Introduction to Ramsey Theory: Students' Projects

Base case: \(s, t = 3,\ s + t = 6\text{.}\) Since \(R(2, 2) = 2,\ R(3, 2) = R(2, 3) = 3,\ R(2, 4) = R(4, 2) = 4,\ R(3, 3) = 6\text{.}\) This means that when \(s + t = 4,\ 5,\ 6\) there must exist a Ramsey number.

Inductive hypothesis: assume \(n \geq 6\) and for any \(u, v \geq 3\) such that \(u + v = n\text{,}\) the Ramsey number \(R(u, v)\) exists.

Inductive step: let \(s, t, \geq 3\) such that \(s + t = n + 1\text{.}\) Since \((s - 1) + t = s + (t - 1) = n\text{.}\) By assumption, both \(R(s - 1, t)\) and \(R(s, t - 1)\) exists.
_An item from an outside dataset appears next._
Calculations on CdSiN₂ (I4̄2d) with BEEF-vdW yield a volume of 12.2 Å3/atom. Calculations on VNbF₆ (I4/mmm) (+1% [110] uniaxial strain) with CHGNet 0.3.0 (machine-learned potential) (remark: doubtful) yield a volume of 17.2 Å3/atom. With GFN1-xTB (tight binding), we obtain for ordered In₀.₈Al₀.₂P₀.₆As₀.₄ (R3m) a volume of 25.8 Å3/atom. With HSE06, we obtain for InHf₂N (P6₃/mmc) ((112̄0)-plane biaxial strain: +1%) a volume of 17.0 Å3/atom. Calculations on D022 tantalum trialuminide (I4/mmm) with EAM (force field) yield a volume of 16.8 Å3/atom. As measured, TaAl3 (I4/mmm) has a volume of 15.75 Å³/atom (293 K, diffraction). Calculations on LuHBr₂ (P6₃/mmc) with BEEF-vdW yield a volume of 22.9 Å3/atom. With LDA, we obtain for BiCaSe₃ (C2/m) a volume of 30.1 Å3/atom. With PBEsol, we obtain for SrLaSi2 (Pmc21) a volume of 25.5 Å3/atom. With rev-vdW-DF2, we obtain for CdI2-type silicon disulfide (P3̄m1) (+0.5% [112̄0] uniaxial strain) a volume of 18.2 Å3/atom. In the lab, unstrained SiS2 (I-42d) shows a volume of 21.34 Å³/atom (diffraction). With optB88-vdW, we obtain for sodium thioantimonate (Na₃SbS₄) (P4̄3m) a volume of 29.3 Å3/atom. When Na3SbS4 (P-421c) is measured, the volume is 23.39 Å³/atom (diffraction). Calculations on Hf3MoRu2 (P4/mmm) with r2SCAN yield a volume of 17.3 Å3/atom. Calculations on NaAlSe2 (C2/c) (+1.6% biaxial strain in the (001) plane) with HISS yield a volume of 25.8 Å3/atom. Calculations on Pt₃Au (Pmmm) with PBEsol yield a volume of 15.5 Å3/atom. Calculations on SnZrCa₂N₄ (P2/m) with HSE12s yield a volume of 13.0 Å3/atom. With HSE12s, we obtain for Ge₂Si (I4̄m2) a volume of 21.8 Å3/atom. With AM05, we obtain for barium peroxide (BaO₂) (C2/m) a volume of 16.5 Å3/atom. In experiments on BaO2 (I4/mmm), the volume is 16.52 Å³/atom (diffraction). Calculations on BiZnI (Cmcm) (+1.6% [001] uniaxial strain) with MACE-MPA-0+D3(BJ) (machine-learned potential) yield a volume of 34.4 Å3/atom. With HSE06, we obtain for h-MgO (P63/mmc) (+0.75% biaxial strain in the (11-20) plane) a volume of 11.1 Å3/atom. When unstrained MgO (Fm-3m) is measured, the volume is 9.35 Å³/atom (300 K, diffraction). With r2SCAN, we obtain for CdMg₂N₂ (I4/mmm) a volume of 12.9 Å3/atom. With TPSS, we obtain for hafnium indium carbide MAX phase (P = 12 GPa) a volume of 16.3 Å3/atom. With PET-OMat-S (machine-learned potential), we obtain for InCu₃Mg₂ (Cmmm) a volume of 15.9 Å3/atom. With r2SCAN, we obtain for Co₅NiTi (P4/mmm) (remark: doubtful) a volume of 12.3 Å3/atom. Calculations on Ba3PtAu2As3 (R32) with PET-MAD-S 1.6 (machine-learned potential) yield a volume of 27.1 Å3/atom. With r2SCAN+D3(BJ)-ATM, we obtain for Ac₂SrS₂H₄ (I4/mmm) a volume of 18.8 Å3/atom. Calculations on Ta₂P (P6̄2m) with revTPSS yield a volume of 15.3 Å3/atom. Calculations on tungsten thiotetrachloride (WSCl₄) (P1̄) (P = 2 GPa) with rVV10 yield a volume of 23.3 Å3/atom. In the lab, WSCl4 (P-1) at ambient pressure shows a volume of 26.27 Å³/atom (diffraction). With HSE06, we obtain for Pt₂RhSc (P4/mmm) (+2% [100] uniaxial strain) a volume of 15.4 Å3/atom. Calculations on ordered Si₀.₅Ge₀.₅O₂ (P1) with rigid-ion Morse (force field) (remark: doubtful) yield a volume of 13.4 Å3/atom. With rigid-ion Morse (force field), we obtain for Ca₂SrO₃ (P3̄m1) (P = 6 GPa) a volume of 13.9 Å3/atom. With HSE06, we obtain for IrV₃Zr₂ (R3̄m) a volume of 16.3 Å3/atom. Calculations on ordered In₀.₅Al₀.₅Se (C2/c) with PBEsol yield a volume of 25.2 Å3/atom. With PBEsol, we obtain for FrAu3S2 (P-3m1) a volume of 29.4 Å3/atom.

Let \(M = R(s - 1, t) + R(s, t - 1)\text{.}\) Now consider a two–colouring (red and blue) of the complete graph \(K_M\text{.}\)
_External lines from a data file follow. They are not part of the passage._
{"compound": "Lu3Al", "space_group": "Pm-3m", "method": "PBEsol", "ΔE_f [eV per atom]": -0.20}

AlW₂ (I4/mcm)
functional: optB88-vdW
ΔH_f: 0.2 eV/atom

Ag₂NaTe₂Tl (P-3m1)
functional: PET-OMAD-S (machine-learned potential)
ΔH_f: -0.3 eV/atom

Ag₂Au₄La₅Y (I4mm)
functional: PET-OMat-S (machine-learned potential)
ΔH_f: -0.6 eV/atom

As₂Ca₃MgN₆ (P1)
functional: PBEsol+D3(BJ)
remark: doubtful: it includes the strain energy of another functional's geometry
ΔH_f: -0.7 eV/atom

BaCu₂P₂ (I4/mmm)
functional: PBEsol
ΔH_f: -0.6 eV/atom

As₂B₃InN₂ (P3m1)
functional: r²SCAN
ΔH_f: 0.1 eV/atom

C₃CrTiW (P3m1)
functional: r²SCAN+rVV10
ΔH_f: -0.3 eV/atom

RuSi₂Zr (R-3m)
functional: MS2
ΔH_f: -0.6 eV/atom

1. SrPbMgH6 (P3m1): PET-MAD-S 1.6 (machine-learned potential) bulk modulus B 30 GPa
2. Y3Ni3Sn (Cmcm): MACE-MPA-0 (machine-learned potential) bulk modulus B 82 GPa
3. Mg2BeCd3S6 (P3m1): PBEsol bulk modulus B 63 GPa
4. PtPdGeSi (P4mm): LDA bulk modulus B 173 GPa
5. Li3TaSe4 (I-42m): LDA bulk modulus B 29 GPa
6. VAg2 (Immm): r2SCAN (remark: not the ground state; doubtful) bulk modulus B 143 GPa
7. BaRhTeO6 (P312): MACE-MPA-0 (machine-learned potential) bulk modulus B 86 GPa
8. InSbO4 (Cmmm): r2SCAN bulk modulus B 188 GPa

Each vertex in this graph will have degree \(M - 1 = R(s - 1, t) + R(s, t - 1) - 1\text{.}\) Now focus on one vertex, and count the number of edges that are red and the number of edges that are blue.

By the pigeonhole principle, there are at least \(R(s - 1, t)\) red edges or at least \(R(s, t - 1)\) blue edges.
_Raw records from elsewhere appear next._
First-principles data

We ran DFT (r2SCAN) on SmOs2 [P63/mmc] and found that its Re(ε) at 633 nm is -5.0 and its imaginary part of the dielectric function at 633 nm is 36. When Cs3BiPu2Te6 [C2/m, monoclinic] is calculated with r²SCAN+rVV10, the Bader volume averaged over Cs sites is 40.7 Å³, the Bader volume averaged over Bi sites is 27.1 Å³, the Bader volume averaged over Pu sites is 23.9 Å³ and the Bader volume averaged over Te sites is 48.7 Å³. We ran DFT (r2SCAN) on ErCuPb [P63mc] and found that its absorption cross section per particle volume (C_abs/V) for a small sphere immersed in water, 400 to 700 nm is 12 μm²/μm³ and its absorption cross section per particle volume (C_abs/V) for a small sphere immersed in water, 700 to 1350 nm is 2.6 μm²/μm³. When Sr2Zn2Al [Immm] is calculated with DFT (r2SCAN), the Bader volume averaged over Sr sites is 22.3 Å³, the Bader volume averaged over Zn sites is 29.6 Å³ and the Bader volume averaged over Al sites is 28.7 Å³. We ran DFT (r2SCAN) on ThPa3O8 [R-3m, rhombohedral] and found that its spectral reflectance R(λ) at 450 nm is 9 %, its spectral reflectance R(λ) at 550 nm is 6 %, its spectral reflectance R(λ) at 633 nm is 10 % and its spectral reflectance R(λ) at 650 nm is 12 %. We ran DFT (r2SCAN) on Zr2ON2 [P1, triclinic] and found that its electron m* at 8° relative to [011] is 0.63 m₀, its electron m* at 11° relative to [110] is 0.76 m₀ and its electron m* at 10° relative to [101] is 0.91 m₀. We ran DFT (r2SCAN) on Ca4In2N [I4_1/amd, tetragonal] and found that its Bader volume averaged over Ca sites is 15.3 Å³, its Bader volume averaged over In sites is 46.1 Å³ and its Bader volume averaged over N sites is 20.5 Å³. We ran DFT (r2SCAN) on KLa(CO3)2 [C2/c, monoclinic] and found that its electron DOS mass m_de is 6.0 m₀, its effective density of states at the conduction band edge at 300 K is 3.7e+20 cm^-3, its energy separation to the next conduction band is 0.08 eV, its effective mass of a hole (m*_h) is 5.3 m₀, its valence-band density-of-states effective mass is 5.5 m₀ and its N_V (300 K) is 3.2e+20 cm^-3. When VW4Mo3 [Immm, orthorhombic] is calculated with DFT (r2SCAN), the NN V–Mo separation is 2.71 Å, the NN V–W separation is 2.71 Å and the NN W–Mo separation is 2.71 Å. When CaGd4O7 [P-1] is calculated with r²SCAN shifted to the HSE06 gap, the n_∞ is 1.97, the high-frequency dielectric constant is 3.87, the index of refraction at 589 nm is 2.00, the double refraction at long wavelengths is 0.045, the birefringence (λ = 589 nm) is 0.048 and the Abbe number is 41. We ran r²SCAN+rVV10 on Rb2SnBrCl5 [I4mm] and found that its Bader volume averaged over Rb sites is 27.9 Å³, its Bader volume averaged over Sn sites is 12.6 Å³, its Bader volume averaged over Br sites is 34.9 Å³ and its Bader volume averaged over Cl sites is 31.3 Å³. We ran hybrid DFT (HSE06) on FrRb2Ag3P2 [R-3m] and found that its calculated E_g^dir is 1.89 eV, its calculated electronic band gap E_g with SOC included is 1.84 eV and its calculated E_g^dir (with SOC) is 1.84 eV.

Q: What does r2SCAN+rVV10 with HSE06 band edges give for cubic CaO(100) deposited on monoclinic In₂Ge₂O₇(010)?
A: The valence band lineup (CaO measured from In₂Ge₂O₇) is 1.34 eV and the conduction band lineup (CaO measured from In₂Ge₂O₇) is 2.78 eV.

Q: What does r2SCAN+rVV10 give for monoclinic TaSb₂(201̄) on a rock-salt MgO(100) substrate (remark: this method failed a lab check: work of separation)?
A: The interface separation energy is 0.411 J m⁻².

Task: estimate the r2SCAN+rVV10 result for hexagonal Zr(101̄0) on a cubic CaO(100) substrate.
Answer: closest atomic contact across the interface 2.20 Å and dipole potential step across the interface 3.08 eV

Task: estimate the r2SCAN+rVV10 with HSE06 band edges result for P42/mnm MgF2(100) on Fm-3m CaF2(110).
Answer: valence band lineup (MgF₂ measured from CaF₂) 0.639 eV and conduction band lineup (MgF₂ measured from CaF₂) 0.778 eV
{"formula": "ZnPdO2", "sg": "Pmna", "case": "+1% biaxial strain in the (010) plane", "xc": "DFT-PBE", "calculated bandgap energy [eV]": 0.90}
{"formula": "tetragonal Sr₂TiSnO₆", "sg": "I4/m", "case": "at 4 GPa", "xc": "DFT-PBEsol", "calculated bandgap energy [eV]": 2.99}
{"formula": "hexagonal boron arsenide", "sg": "P-6m2", "xc": "PBE0@PBE", "calculated bandgap energy [eV]": 1.49, "observed": "BAs (cubic (zinc blende), F-43m): band gap = 1.82 eV (single crystal, 300 K, UV-visible absorption)"}
{"formula": "Mo4S7Se", "sg": "Cm", "xc": "DFT-PBEsol", "calculated bandgap energy [eV]": 0.83}
{"formula": "trigonal HfZrVTe₆", "sg": "P3m1", "xc": "DFT (LDA)", "calculated bandgap energy [eV]": 0.00}
{"formula": "Mo4SeTe7", "sg": "Pm", "case": "-2.4% biaxial strain in the (001) plane, other dimensions held", "xc": "HSE06@PBE", "calculated bandgap energy [eV]": 1.03}
{"formula": "monoclinic HfZrSe₄", "sg": "C2/m", "case": "+1.5% biaxial strain in the (100) plane, other dimensions held", "xc": "rev-vdW-DF2", "calculated bandgap energy [eV]": 0.42}
{"formula": "rhombohedral In₃GaSe₂S₂", "sg": "R3m", "case": "+3% biaxial strain in the (0001) plane", "xc": "BLYP+D3", "calculated bandgap energy [eV]": 0.42}
{"formula": "rhombohedral CdZnS₂", "sg": "R3m", "xc": "optB88-vdW", "calculated bandgap energy [eV]": 1.30}
{"formula": "hexagonal GeSiO₄", "sg": "P6₃", "case": "-0.5% biaxial strain in the (0001) plane", "xc": "DFT-PBEsol", "calculated bandgap energy [eV]": 4.33}
{"formula": "orthorhombic LiBiMoO₆", "sg": "Imma", "xc": "HSE06@PBE", "calculated bandgap energy [eV]": 2.78}
{"formula": "fluorite-type platinum dialuminide", "sg": "Fm-3m", "case": "-1% biaxial strain in the (001) plane", "xc": "PBEsol+SOC", "calculated bandgap energy [eV]": 0.00, "observed": "unstrained PtAl2 (Fm-3m): band gap = 0 eV (a metal, no gap)"}
{"formula": "monoclinic Al₃Ga₃P₂As₄", "sg": "Cm", "xc": "DFT-HSE06", "calculated bandgap energy [eV]": 2.01}
{"formula": "monoclinic SnGe₁₃", "sg": "Cm", "case": "-3% biaxial strain in the (010) plane", "xc": "PBE0", "calculated bandgap energy [eV]": 0.00}
{"formula": "high quartz (silica)", "xc": "AM05", "calculated bandgap energy [eV]": 5.68, "observed": "SiO2 (quartz, P3121): band gap = 9.0 eV (approximate)"}
{"formula": "CuAu-I GaAlAs₂", "xc": "GW (G0W0@PBE)", "calculated bandgap energy [eV]": 1.35}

Assume there are at least \(R(s - 1, t)\) red edges.

Now consider the subgraph of \(K_M\text{,}\) \(K_{R(s - 1, t)}\text{.}\) By definition, there must be a red \(K_{s - 1}\) or a blue \(K_t\text{.}\) If \(K_{R(s - 1, t)}\) contains a red \(K_{s - 1}\text{,}\) we have a red \(K_s\) since the initial vertex's incident edges were all red as well.

In the other case, there is a blue \(K_t\) in \(K_{R(s - 1, t)}\text{,}\) which implies that \(K_M\) also has a blue \(K_t\text{.}\)

This proves that any two–colouring of the edges contains a red \(K_s\) or a blue \(K_t\text{.}\)

By the principle of mathematical induction, there exists a \(R(s, t)\text{,}\) which is bounded by \(R(s - 1, t) + R(s, t - 1)\text{.}\) [14.2.3.3]